Patches created with XOD seem to compile and work OK on the ATTiny series of AVRs (at least the variants like the ATTiny85 with larger amounts of Flash memory), via copy and pasting the generated code into the Arduino IDE (v 1.8.3) using Spencer Konde’s ATTinyCore library for that environment:
Two small changes I made to the generated source to get it to work were to first #include <stddef.h>, and second to redefine “typedef double Number” to be “int16_t” instead, as compiling with support for floating point significantly increases the Flash memory usage. I don’t know if that change will break some XOD core modules, but it appears to work OK for simple patches.

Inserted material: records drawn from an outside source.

Surrogate-model predictions

According to surrogate r2SCAN+rVV10, Pnma BaI2(100) on R-3 MnTiO3(01-12) has a work of separation (WoS) of 0.5 J/m^2.
At the surrogate r2SCAN+rVV10 level, F-43m InP(100) on I-42m Cu2ZnGeS4(001) shows a work of separation (WoS) of 0.9 J/m^2.
At the surrogate r2SCAN+rVV10 level, tetragonal TiH$_{2}$ (101) with an AlB2-type YSi$_{2}$ (11$\bar{2}$0) overlayer shows a work of separation (WoS) of 1.5 J/m^2.
According to surrogate r2SCAN+rVV10, tetragonal Sr$_{2}$TiO$_{4}$ (001) with a tetragonal ZnSnP$_{2}$ (100) overlayer has a work of separation (WoS) of 0.3 J/m^2.
According to surrogate r2SCAN+rVV10, hexagonal CaIn$_{2}$P$_{2}$ (0001) with a cubic LaS (100) overlayer (remark: this method failed a lab check: work of separation) has a work of separation (WoS) of 1.4 J/m^2.
According to surrogate r2SCAN+rVV10, trigonal MgBe$_{2}$N$_{2}$ (0001) with a rhombohedral RbDyS$_{2}$ (0001) overlayer has a work of separation (WoS) of 0.2 J/m^2.
According to surrogate r2SCAN+rVV10, orthorhombic Cu$_{2}$SnTe$_{3}$ (010) with a body-centered tetragonal In (001) overlayer has a work of separation (WoS) of 0.7 J/m^2.
According to surrogate r2SCAN+rVV10, cubic InP (110) with a trigonal SrMg$_{2}$Sb$_{2}$ (0001) overlayer has a work of separation (WoS) of 0.8 J/m^2.
According to surrogate r2SCAN+rVV10, tetragonal MoSi$_{2}$ (110) with a hexagonal Ta$_{2}$GaC (0001) overlayer has a work of separation (WoS) of 5 J/m^2.
At the surrogate r2SCAN+rVV10 level, tetragonal Hf$_{2}$Ge (112) with a cubic HoTl (110) overlayer shows a work of separation (WoS) of 2.7 J/m^2.
According to surrogate r2SCAN+rVV10, tetragonal Ta$_{2}$Se (001) with a cubic TmAu (111) overlayer has a work of separation (WoS) of 1.3 J/m^2.
According to surrogate r2SCAN+rVV10, I4/mmm Gd2BiO2(001) on Cmc21 ZrGeTe4(010) (remark: this method failed a lab check: work of separation) has a work of separation (WoS) of 2 J/m^2.
At the surrogate r2SCAN+rVV10 level, rhombohedral Zr$_{3}$O (10$\bar{1}$1) with an orthorhombic Cr$_{3}$C$_{2}$ (001) overlayer shows a work of separation (WoS) of 3.9 J/m^2.
According to surrogate r2SCAN+rVV10, Pm-3m Ti3AlC(100) on F-43m AlAs(110) (remark: this method failed a lab check: work of separation) has a work of separation (WoS) of 1.8 J/m^2.
At the surrogate r2SCAN+rVV10 level, Cmcm VB(010) on Fm-3m ThN(100) shows a work of separation (WoS) of 2.5 J/m^2.
At the surrogate r2SCAN+rVV10 level, AgMg (110) in contact with TaSi$_{2}$ (0001) (remark: this method has passed no lab check, and failed one on pairs that react) shows an interfacial cleavage energy of 2.4 J/m^2.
Estimated by a model fitted to DFT

Within ML-estimated r2SCAN+rVV10, cubic Rh (111)/orthorhombic CaAg (001) is found to have a work of separation of 2.8 J/m².
cubic HoRh (100)/rhombohedral InSe (0001) was studied in ML-estimated r2SCAN+rVV10 (remark: this method failed a lab check: work of separation), where its work of separation equals 1.9 J/m².
Within ML-estimated r2SCAN+rVV10, cubic ZrN (100)/tetragonal AlGaAs2 (112) [zincblende (110)] (remark: this method failed a lab check: work of separation) is found to have a work of separation of 1.3 J/m².
cubic Rh2P (110)/hexagonal MoN (10-11) was studied in ML-estimated r2SCAN+rVV10, where its work of separation equals 3 J/m².
cubic HfN (100)/tetragonal MnIr (112) was studied in ML-estimated r2SCAN+rVV10, where its work of separation equals 3.1 J/m².
Within ML-estimated r2SCAN+rVV10, cubic Ni3Si (111)/rhombohedral Sb (0001) is found to have a work of separation of 1.6 J/m².
Within ML-estimated r2SCAN+rVV10, rhombohedral AgInO2 (01-12)/rhombohedral KPrTe2 (10-14) is found to have a work of separation of 0.8 J/m².
Within ML-estimated r2SCAN+rVV10, hexagonal YCuO2 (10-10)/trigonal La2O3 (0001) is found to have a work of separation of 1.5 J/m².
trigonal Ag2F (01-11)/orthorhombic V3B4 (110) was studied in ML-estimated r2SCAN+rVV10, where its work of separation equals 2.4 J/m².
cubic PdCu3 (110)/cubic TiIr3 (100) was studied in ML-estimated r2SCAN+rVV10, where its work of separation equals 4.5 J/m².
Pm-3m LuPd(110) on P6/mmm ZrB2(10-11) was studied in ML-estimated r2SCAN+rVV10, where its work of separation equals 2.8 J/m².
orthorhombic Nb2B3 (010)/orthorhombic ZnCl2 (110) was studied in ML-estimated r2SCAN+rVV10 (remark: this method failed a lab check: work of separation), where its work of separation equals 1.4 J/m².
Within ML-estimated r2SCAN+rVV10, cubic Au (110)/tetragonal TlInSe2 (211) (remark: this method failed a lab check: work of separation) is found to have a work of separation of 1 J/m².
cubic Au (111)/cubic TiN (100) was studied in ML-estimated r2SCAN+rVV10, where its work of separation equals 1.6 J/m².
orthorhombic CrB (010)/orthorhombic BeO2H2 (001) was studied in ML-estimated r2SCAN+rVV10 (remark: this method failed a lab check: work of separation), where its work of separation equals 0.8 J/m².
Within ML-estimated r2SCAN+rVV10, cubic LiTl (100)/cubic YPt3 (100) is found to have a work of separation of 3.2 J/m².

Estimated by a model fitted to DFT

Migration of interstitial iron in GaAs [F-43m] (zinc-blende, charge +2) was studied in ML-predicted HSE06, where its migration enthalpy equals 0.67 eV. Interstitial Br diffusion in ZnSe [F-43m] (zinc-blende, charge -1) was studied in ML-estimated r2SCAN, where its migration energy equals 0.97 eV.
Surrogate-model predictions

ML-predicted r2SCAN+rVV10 predicts that the hexagonal NiSb(0001)/InSe(0001) (P-6m2) interface (remark: this method failed a lab check: work of separation) has a work of separation per unit area of 1.55 J/m^2.
ML-predicted r2SCAN+rVV10 gives P63/mmc Pm(0001) on P63/mmc Ti3SiC2(0001) a work of separation per unit area of 3.59 J/m^2.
Machine-learning estimates, not calculations

## P4/mmm TiAlN2(001) [rock salt (100)] on P41212 TeO2(101)
ML-r²SCAN+rVV10 results
remark: this method failed a lab check: work of separation
ideal work of separation: 2.03 J/m²

## BaCO3(101) (Pnma)/BiOBr(001) (P4/nmm) stack
ML-r²SCAN+rVV10 results
ideal work of separation: 0.24 J/m²

## C2/c Pd5B2(100) on P41212 SiO2(101)
ML-r²SCAN+rVV10 results
remark: this method failed a lab check: work of separation
ideal work of separation: 2.34 J/m²

## Ce(001) on Ti-ended Ti5Si3(0001) (Mn5Si3 structure)
ML-r²SCAN+rVV10 results
remark: this method has passed no lab check, and failed one on pairs that react
ideal work of separation: 2.71 J/m²

## Ag(001) on 4H-type SiC(11−20)
ML-r²SCAN+rVV10 results
remark: this method failed its lab check
ideal work of separation: 1.89 J/m²

## P63mc AlN(10-10) on P212121 GeF2(101)
ML-r²SCAN+rVV10 results
ideal work of separation: 2.15 J/m²

## V3Ge(100) (Pm-3n)/V2C(111) (Pbcn) stack
ML-r²SCAN+rVV10 results
ideal work of separation: 4.69 J/m²

## P-3m1 TiSe2(0001) on Pmmm KAuO2(001)
ML-r²SCAN+rVV10 results
remark: this method failed a lab check: work of separation
ideal work of separation: 0.33 J/m²

## P213 CoSi(100) on Pm-3m MgAg(100)
ML-r²SCAN+rVV10 results
ideal work of separation: 2.29 J/m²

## I4/mcm CoSn2(100) on Fm-3m Co2FeAl(110)
ML-r²SCAN+rVV10 results
ideal work of separation: 2.3 J/m²

## CoB(210) (Pnma)/Hf2Te(001) (C2/m) stack
ML-r²SCAN+rVV10 results
ideal work of separation: 2.02 J/m²

## Ag(111) on Mo2C(111)
ML-r²SCAN+rVV10 results
remark: this method has passed no lab check, and failed one on pairs that react
ideal work of separation: 2.33 J/m²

Approximate values: calculated results with some random noise added.

Approximate r2SCAN meta-GGA | substitutional C on the As site at the In0.5Al0.5As/In0.5Ga0.5As(001) interface (at a coverage of 0.72 × 10¹⁴ atoms cm⁻²) | E_seg (relative to bulk In0.5Ga0.5As) | -0.19 eV
We consider a substitutional Mn impurity (Ga or In site) at the In0.25Ga0.75N/GaN(0001) interface (at a coverage of 2.85 × 10¹⁴ atoms cm⁻²) (remark: a nearly equal site gives another shift), for which the approximate r2SCAN meta-GGA E_seg (relative to bulk GaN) is about -0.15 eV.
The approximate r2SCAN meta-GGA number for the segregation energy from bulk Si of boron occupying Ge or Si lattice sites at the interface of germanium on (110)-oriented silicon (at a coverage of 1.59 × 10¹⁴ atoms cm⁻²) is -0.43 eV.
Question: For a substitutional N impurity (As or P site) at the In0.5Ga0.5P/GaAs(001) interface (at a coverage of 1.56 × 10¹⁴ atoms cm⁻²), what is the E_seg (relative to bulk GaAs) in approximate HSE06 hybrid DFT? Answer: -0.2 eV.
Going by approximate HSE06 hybrid DFT, the E_seg (relative to bulk InP) for a substitutional Sb impurity (As or P site) at the In0.5Ga0.5As/InP(001) interface (at a coverage of 1.43 × 10¹⁴ atoms cm⁻²) should be about -0.08 eV.
[approximate HSE06 hybrid DFT] The E_seg (relative to bulk Si0.5Ge0.5) for substitutional Tl on Ge or Si sites at the Si0.5Ge0.5/Si(001) interface (at a coverage of 1.69 × 10¹⁴ atoms cm⁻²) (remark: the alloy is an ordered stand-in) is about -0.03 eV.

With link-time optimization enabled on an ATTiny85 the “Blink” patch + XOD overhead compiles to about 2k Flash usage, plus 60 bytes of SRAM.

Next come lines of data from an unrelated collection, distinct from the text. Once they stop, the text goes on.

Surrogate-model predictions

1. zinc-blende InP, nearest-neighbor pair of a scandium atom occupying an indium site and chlorine replacing a phosphorus atom: ML-predicted HSE06 (remark: shallow levels aren't counted) +2/+1 thermodynamic level (from VBM) 1.07 eV
2. InGaZnO4 in P2/m, nearest-neighbor pair of a nitrogen atom occupying an oxygen site and aluminum at an indium site, an ordered alloy: ML-estimated HSE06 (remark: shallow levels aren't counted) +4/0 thermodynamic level (from VBM) 1.21 eV
3. bixbyite In2O3 in Ia-3, Ca_In-Na_i pair: surrogate HSE06 (remark: shallow levels aren't counted) energy of the +1/0 transition above the valence band top 0.32 eV
4. SiGe, ordered as zinc blende (the real alloy is random), Co on Ge's site next to La on Ge's site: estimated HSE06 (remark: shallow levels aren't counted) ε(0/-1) referenced to the valence band edge 0.75 eV
5. α-Al2O3, extra Ni atom between lattice sites as a nearest neighbour of a single Ti atom replacing Al: ML-estimated HSE06 (remark: shallow levels aren't counted) ε(+3/+2) above the valence band maximum 2.2 eV
6. germanium, interstitial Cu next to interstitial N: estimated HSE06 (remark: shallow levels aren't counted) transition level above valence band (+1/0) 0.09 eV
7. 4H-SiC in P63mc, complex of a Cr_Si substitution and indium substituting for carbon: estimated HSE06 (remark: shallow levels aren't counted) transition level above valence band (+3/+2) 0.03 eV
8. β-Ga2O3, B-on-Ga substitution and In substituting for Ga side by side: surrogate HSE06 (remark: shallow levels aren't counted) transition level above valence band (+1/0) 0.59 eV
9. B4 ZnO, Sc at a site normally held by Zn paired with Cr at an interstitial site at nearest-neighbour distance: ML-estimated HSE06 (remark: shallow levels aren't counted) transition level above valence band (+2/+1) 1.74 eV
10. monoclinic HfO2, nearest-neighbour pair of an extra K atom between lattice sites and a single F atom replacing O: surrogate HSE06 (remark: shallow levels aren't counted) ε(+2/0) referenced to the valence band edge 5.09 eV
11. wurtzite AlN, Si replacing an Al atom beside substitutional Mn on the Al sublattice: ML-predicted HSE06 (remark: shallow levels aren't counted) location of ε(+2/+1) above the valence band edge 0.78 eV
12. cubic Y2O3 in Ia-3, first-neighbour pair formed by the C interstitial and the Fe interstitial: estimated HSE06 (remark: shallow levels aren't counted) thermodynamic +6/+5 level above the valence band 1.32 eV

Estimates for ideal, clean interfaces

Crystal; Theory; Remark; Work of separation W_sep [J/m2]
Pnma CaZrO3(010) on Pm-3m KMgF3(100); ML-estimated r2SCAN+rVV10; -; 1.97
P6/mmm NbAu2(10-10) on P-31m Ta2N(0001); ML-estimated r2SCAN+rVV10; -; 5.48
Ir(001) on HfSi2(111) (C49 structure); ML-estimated r2SCAN+rVV10; this method has passed no lab check, and failed one on pairs that react; 5.31
tetragonal HfH2(101) covered by cubic LaCd(110); ML-estimated r2SCAN+rVV10; -; 1.7
Pm-3m YAg(110) on P4/mbm Mo3B2(110); ML-estimated r2SCAN+rVV10; -; 3.87
hexagonal Zr5Al3C(10-10) covered by orthorhombic Hf3AlN(001); ML-estimated r2SCAN+rVV10; -; 2.96
Pnnm Pd2B(110) on P63/mmc Zn(0001); ML-estimated r2SCAN+rVV10; -; 2.29
trigonal Cs2PtC2(11-20) covered by β-W(100); ML-estimated r2SCAN+rVV10; this method failed a lab check: work of separation; 1.74
hexagonal MnSb(10-11) covered by fcc Al(111); ML-estimated r2SCAN+rVV10; -; 1.85
cubic BaS(100) covered by tetragonal Rb2HgO2(001); ML-estimated r2SCAN+rVV10; -; 0.25
orthorhombic Rb2S3(110) covered by hexagonal NiSb(10-11); ML-estimated r2SCAN+rVV10; this method failed a lab check: work of separation; 0.92
Pm-3m RuAl(100) on Cmcm LaRh(010); ML-estimated r2SCAN+rVV10; -; 3.21
MAX-phase Ti2GaN(10-10) covered by orthorhombic Ti3B4(001); ML-estimated r2SCAN+rVV10; -; 2.69
I-42d ZnCN2(110) on I41/a CaMoO4(101); ML-estimated r2SCAN+rVV10; -; 0.97
body-centered tetragonal In(110) covered by D03 LaMg3(100); ML-estimated r2SCAN+rVV10; -; 1.76
Pm-3m Cu3Au(100) on Fd-3m Si(100); ML-estimated r2SCAN+rVV10; this method failed a lab check: work of separation; 3.84
cubic AuZn(111) covered by orthorhombic Pt3Ge2(100); ML-estimated r2SCAN+rVV10; -; 2.8
Y(0001) on Al-ended Ti2AlC(0001) (211 MAX structure); ML-estimated r2SCAN+rVV10; this method has passed no lab check, and failed one on pairs that react; 2.67
rhombohedral Ba2NF(01-12) covered by orthorhombic AuSn4(110); ML-estimated r2SCAN+rVV10; this method failed a lab check: work of separation; 1.38
bcc Ta(111) covered by C15 ScNi2(111); ML-estimated r2SCAN+rVV10; -; 5.53
1:2 ordered perovskite Ba3MgNb2O9(11-20) covered by tetragonal BaTiO3(110); ML-estimated r2SCAN+rVV10; -; 1.95
monoclinic LuNbO4(010) covered by orthorhombic Sr3GeO(010); ML-estimated r2SCAN+rVV10; -; 1.16
tetragonal Ba4As2O(110) covered by hexagonal Tc(10-10); ML-estimated r2SCAN+rVV10; this method failed a lab check: work of separation; 1.53
TiSi2-type RuAl2(001) covered by hexagonal Ru(0001); ML-estimated r2SCAN+rVV10; this method failed a lab check: work of separation; 4.78
tetragonal AgGaS2(101) covered by half-Heusler NbFeSb(100); ML-estimated r2SCAN+rVV10; -; 1.85
orthorhombic HfSi2(021) covered by hexagonal Zr5Si3(10-10); ML-estimated r2SCAN+rVV10; -; 3.36
Pnnm FeAs2(010) on R-3c NdAlO3(11-20); ML-estimated r2SCAN+rVV10; -; 0.99
monoclinic NdSe2(10-2) covered by cubic Mg2Sn(111); ML-estimated r2SCAN+rVV10; -; 0.91
tetragonal Mo3B2(100) covered by D022 NbGa3(001); ML-estimated r2SCAN+rVV10; -; 4.21
D0a TaNi3(010) covered by δ-NbN(100); ML-estimated r2SCAN+rVV10; -; 4.2
I41md TaAs(101) on I41md NbP(103); ML-estimated r2SCAN+rVV10; -; 2.29
orthorhombic BaI2(101) covered by fcc Cu(110); ML-estimated r2SCAN+rVV10; this method failed a lab check: work of separation; 0.7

That will be a problem in more complex cases. Many things rely on fractional numbers. you’ve seeded an idea in my mind. What if a node could make a hint like “I use only integers”, “I use 0-1 range with at most 0.001” resolution”… In that case, the transpiler would be able to choose an optimal type for data interchange. Very raw idea worth investigation.

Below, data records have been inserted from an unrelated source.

Calculated results with some random noise added

{"formula": "diamond cubic Si", "sg": "Fd-3m", "case": "In on Si's site next to interstitial Si", "xc": "approximate HSE06", "ε(+/0) − E_v [eV]": 0.61}
{"formula": "alpha-aluminum(III) oxide", "case": "Si-C pair (SiAl–CO)", "xc": "approximate HSE06", "ε(0/−) − E_v [eV]": 4.94}
{"formula": "beta-trisilicon tetranitride", "sg": "P6_3/m", "case": "N monovacancy (VN)", "xc": "approximate HSE06", "ε(−/2−) − E_v [eV]": 4.54}
{"formula": "ferroelectric orthorhombic hafnium(IV) oxide", "case": "La-C pair (LaHf–CO)", "xc": "approximate HSE06", "ε(−/2−) − E_v [eV]": 4.19}
{"formula": "β-gallium sesquioxide", "case": "Li-N pair (Li_{i}–N_{O})", "xc": "approximate HSE06", "ε(2+/+) − E_v [eV]": 1.33}
{"formula": "hafnium zirconate", "sg": "Pc", "case": "Si-Al pair (SiHf–AlZr), an ordered alloy", "xc": "approximate HSE06", "remark": "the host may rearrange around Al_Zr–Si_Hf(+1); the host may rearrange around Al_Zr–Si_Hf(+2)", "ε(2+/+) − E_v [eV]": 0.78}
{"formula": "wurtzite zinc monoxide", "sg": "P6_3mc", "case": "vacancy-Ag pair (VZn–AgZn)", "xc": "approximate HSE06", "ε(−/2−) − E_v [eV]": 0.84}
{"formula": "rutile germanium(IV) oxide", "sg": "P4_2/mnm", "case": "Ga-Ga pair (GaGe–GaGe)", "xc": "approximate HSE06", "ε(−/2−) − E_v [eV]": 1.03}
{"formula": "HfSiO4", "sg": "I41/amd", "case": "F on O's site next to a vacancy of O", "xc": "approximate HSE06", "ε(3+/+) − E_v [eV]": 3.47}
{"formula": "α-quartz silicon(IV) oxide", "case": "H-Ga pair (H_{i}–Ga_{Si})", "xc": "approximate HSE06", "ε(0/2−) − E_v [eV]": 6.83}
{"formula": "boron nitride", "sg": "F-43m", "case": "C-Be pair (CN–BeB)", "xc": "approximate HSE06", "ε(0/−) − E_v [eV]": 1.33}
{"formula": "cubic diamond (carbon)", "case": "Si-B pair (SiC–BC)", "xc": "approximate HSE06", "ε(0/−) − E_v [eV]": 1.49}
{"formula": "A-type lanthanum sesquioxide", "case": "O-Ge pair (O_{i}–Ge_{La})", "xc": "approximate HSE06", "ε(3+/2+) − E_v [eV]": 1.06}
{"formula": "4H-SiC", "sg": "P63mc", "case": "C on Si's site next to O on C's site", "xc": "approximate HSE06", "ε(2+/+) − E_v [eV]": 1.58}
{"formula": "wurtzite AlN", "sg": "P63mc", "case": "Si on Al's site next to Ti on Al's site", "xc": "approximate HSE06", "ε(+/0) − E_v [eV]": 4.44}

BTW, “Look what I’ve done” category is intended to collect some kind of “complete” achievements. Would you mind to add a GIF, short MP4, or even a photo to the post to give an instant feel to topic readers? One picture worth 1000 words.
Experimenting more I’ve found that probably the overhead as far as Flash usage is concerned for the floating-point is not that bad on the ATTiny; in a test with LTO enabled and a simple patch multiplying two analog input values together (no way for the compiler to optimize that!) the difference between using a 4 byte double and a two byte int, plus overhead for the math routine is only a couple hundred bytes.
The real killer is the SRAM usage, the ATTiny85 series only has 512 bytes, and when using patches that have “Number” internal state when Number is a double that gets eaten up pretty quick!
Might also be worth investigating using some kind of fix-16 fixed-point implementation for smaller devices with a two byte int as the fundamental type, ideally all the conversions, casting, shifting etc. could be macros and would be mostly transparent to the user, and not add significant runtime overhead.
you’ve seeded an idea in my mind. What if a node could make a hint like “I use only integers”, “I use 0-1 range with at most 0.001” resolution”… In that case, the transpiler would be able to choose an optimal type for data interchange. Very raw idea worth investigation.